In fact, if these debts were not impending, I would feel really quite positive now. I had noted a few days ago that my normal vibration about money was that of nerves, whereas just a day or two ago, I started to think about money and felt frustration, which is quite a step up from nervousness. I know that it feels better because I felt it.
And I have just applied for a short term loan, so maybe I will get that and will be able to pay it back slowly over the next few months. And paying it back wouldn’t be a problem because I know that my financial vibration is rising, so I will have no problems getting another writing job. Also, with that money I would be able to take singing lessons and probably start earning money from that too, because my voice is improving all the time, which I am very excited about.

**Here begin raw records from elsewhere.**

DFT results

Task: estimate the Stillinger-Weber (force field) result for CdZnSeTe (P3m1) (remark: without LO-TO splitting).
Answer: top zone-centre optical mode 305 cm⁻¹

Q: What does PBEsol give for Cu3TaSe2Te2 (Cmm2) (remark: without LO-TO splitting)?
A: The top zone-centre optical mode is 274 cm⁻¹.

Task: estimate the PET-OMAD-S (machine-learned potential) result for wurtzite cadmium sulfide (P6_3mc, hexagonal) (+3% strain along [0001], no Poisson relaxation).
Answer: strain energy 6.335 meV atom⁻¹ and uniaxial normal stress (compression negative) 2.728 GPa

Q: What does PET-OMat-S (machine-learned potential) give for NbMo2C2N (Amm2, orthorhombic)?
A: The formation energy from the elements is -0.44 eV atom⁻¹.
In₂Al₄P₃As₃ (No. 8); PET-OMat-S (machine-learned potential); polycrystalline longitudinal sound velocity 5.521 km/s; aggregate shear-wave velocity V_S 3.115 km/s; Debye characteristic temperature from elastic data 358.0 K
Ca4Sb2Se (P-6m2), (11-20) surface, 5.0 Å film; PBEsol; ionization potential 3.1 eV
WPI (No. 186), 2D slab, 3L; LDA; DOS within ~0.2 eV of E_F 0.379 states/eV per atom
InAl₃AsSb₃ (No. 160); PBEsol (remark: doubtful); mean clamped-ion dielectric constant 12.86; mean long-wavelength refractive index 3.586
HfRu2IrO8 (Pmmm), neutral O vacancy (next to 1 Hf and 2 Ru), 24-atom cell, from the pure elements; PBE; formation enthalpy 3.7 eV
(10-10) epsilon-TaN surface (No. 189), film thickness 16.3 Å; LDA; WF 4.6 eV [measured: TaN (phase not stated): work function = 4.3 eV (film, approximate, gate metal)]
HgTe, (110) film, about 14 Å thick, with S for the outermost Te; PBE; ionization potential 5.2 eV
FeCoC2O6 (R-3); LDA; largest local spin magnetic moment μ_spin 3.630 μ_B
WSSe, 2D slab; r2SCAN (remark: doubtful); CBM depth below vacuum 4.2 eV
LuCeMgGe₂ (No. 65); SevenNet-0 (machine-learned potential); formation energy -0.7 eV/atom
Al₂NiCo (No. 4); PBEsol; DOS within ~0.2 eV of E_F 0.776 states/eV per atom
(11-20) ZnMgSSe surface (No. 156), film thickness 8.0 Å; PBEsol; calculated E_gap 2.6 eV
(110) GeSe₂ surface (No. 205), film thickness 4.8 Å; PBEsol; CBM depth below vacuum 4.2 eV
WC-type NbN, substitutional O on the N site (O_N), substitution level 1/18; PBEsol; DOS within ~0.4 eV of E_F 0.099 states/eV per atom
Au₂PTe₃I₂ (No. 6); LDA (remark: doubtful: it includes the strain energy of another functional's geometry); enthalpy of mixing ΔH_mix from the Pmma end members AuTe₂I and AuP₂I 17.45 meV atom⁻¹
(001) Ru₃Mn₂ surface (No. 71), film thickness 6.6 Å; PBE (remark: not the ground state); WF 4.3 eV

Simulation summary

Na<sub>2</sub>NiP<sub>2</sub>O<sub>7</sub> (P-1), element: Na by r2SCAN meta-GGA → energy above rivals once emptied of Na 110 meV per atom
pyroxene NaMnGe<sub>2</sub>O<sub>6</sub>, element: Na by r2SCAN meta-GGA → energy above rivals once emptied of Na 123 meV per atom
NaVSe<sub>2</sub> (R-3m), element: Na by r2SCAN+rVV10 → energy above rivals once emptied of Na 15 meV per atom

HISS gives a vacancy on the silicon sublattice (V(Si)) in zinc blende SiGe (alloy with ordered site occupancy, spin-only moment 2 μ_B at charge state 0, 3 μ_B at charge state -1, higher-energy metastable configuration at charge state 0) (remark: the spin is unsure; such barriers missed their lab check, and real ones can be far lower) a classical thermal barrier for electron capture from the 1D configuration-coordinate model, starting charge state 0 of 1.27 eV, a Marcus barrier height for electron trapping at the defect with charge 0 of 0.96 eV and a Marcus barrier for valence-band hole capture by the -1 charge state of 0.33 eV.
HSE06 hybrid DFT predicts that W on Hf's site in monoclinic HfO2 in P21/c (net spin 2 μB at charge -2 and 1 μB at charge -3, in a metastable form at charge -3) (remark: one charge is never the lowest (negative U); the same atoms are lower as another defect; one charge would lose its carrier to a band; such barriers missed their lab check, and real ones can be far lower) has a classical thermal barrier for electron capture from the 1D configuration-coordinate model, starting charge state -2 of 0.26 eV.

1. triclinic C4H8N2O2S in P-1: rVV10 (remark: doubtful) m_e* 3.49 m_0
2. monoclinic Ga3SbSe2Te4 in Pm: rev-vdW-DF2 (remark: doubtful) m_e* 0.31 m_0
3. Au3NbSe3Te in R3m: DFT-LDA m_e* 0.21 m_0
4. SnGeO4 in Cmmm, +2.4% biaxial strain in the (100) plane, other dimensions held: TPSS m_e* 0.14 m_0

And I do actually have almost 1,000 euros already made, in the sense that I am waiting for payment from some clients. Okay, it doesn’t look to be coming any time soon, but it could, and many other things could happen too. I could win a couple of hundred, or even thousand, in the lottery; I could find new clients; I could, well, lots of things could happen.
And I already am feeling much better, and that means that much better things are gravitating towards me right now, as I type. I am pulling fabulous situations towards me right now, and they will be all the better and come all the more quickly as I continue this rampage, or this discussion with myself.
Now I feel much better than I did before. I would say that I am feeling optimistic. I will now to that work which I have to do, and then later on I will try to get yet further up the emotional scale. Yayyy!!!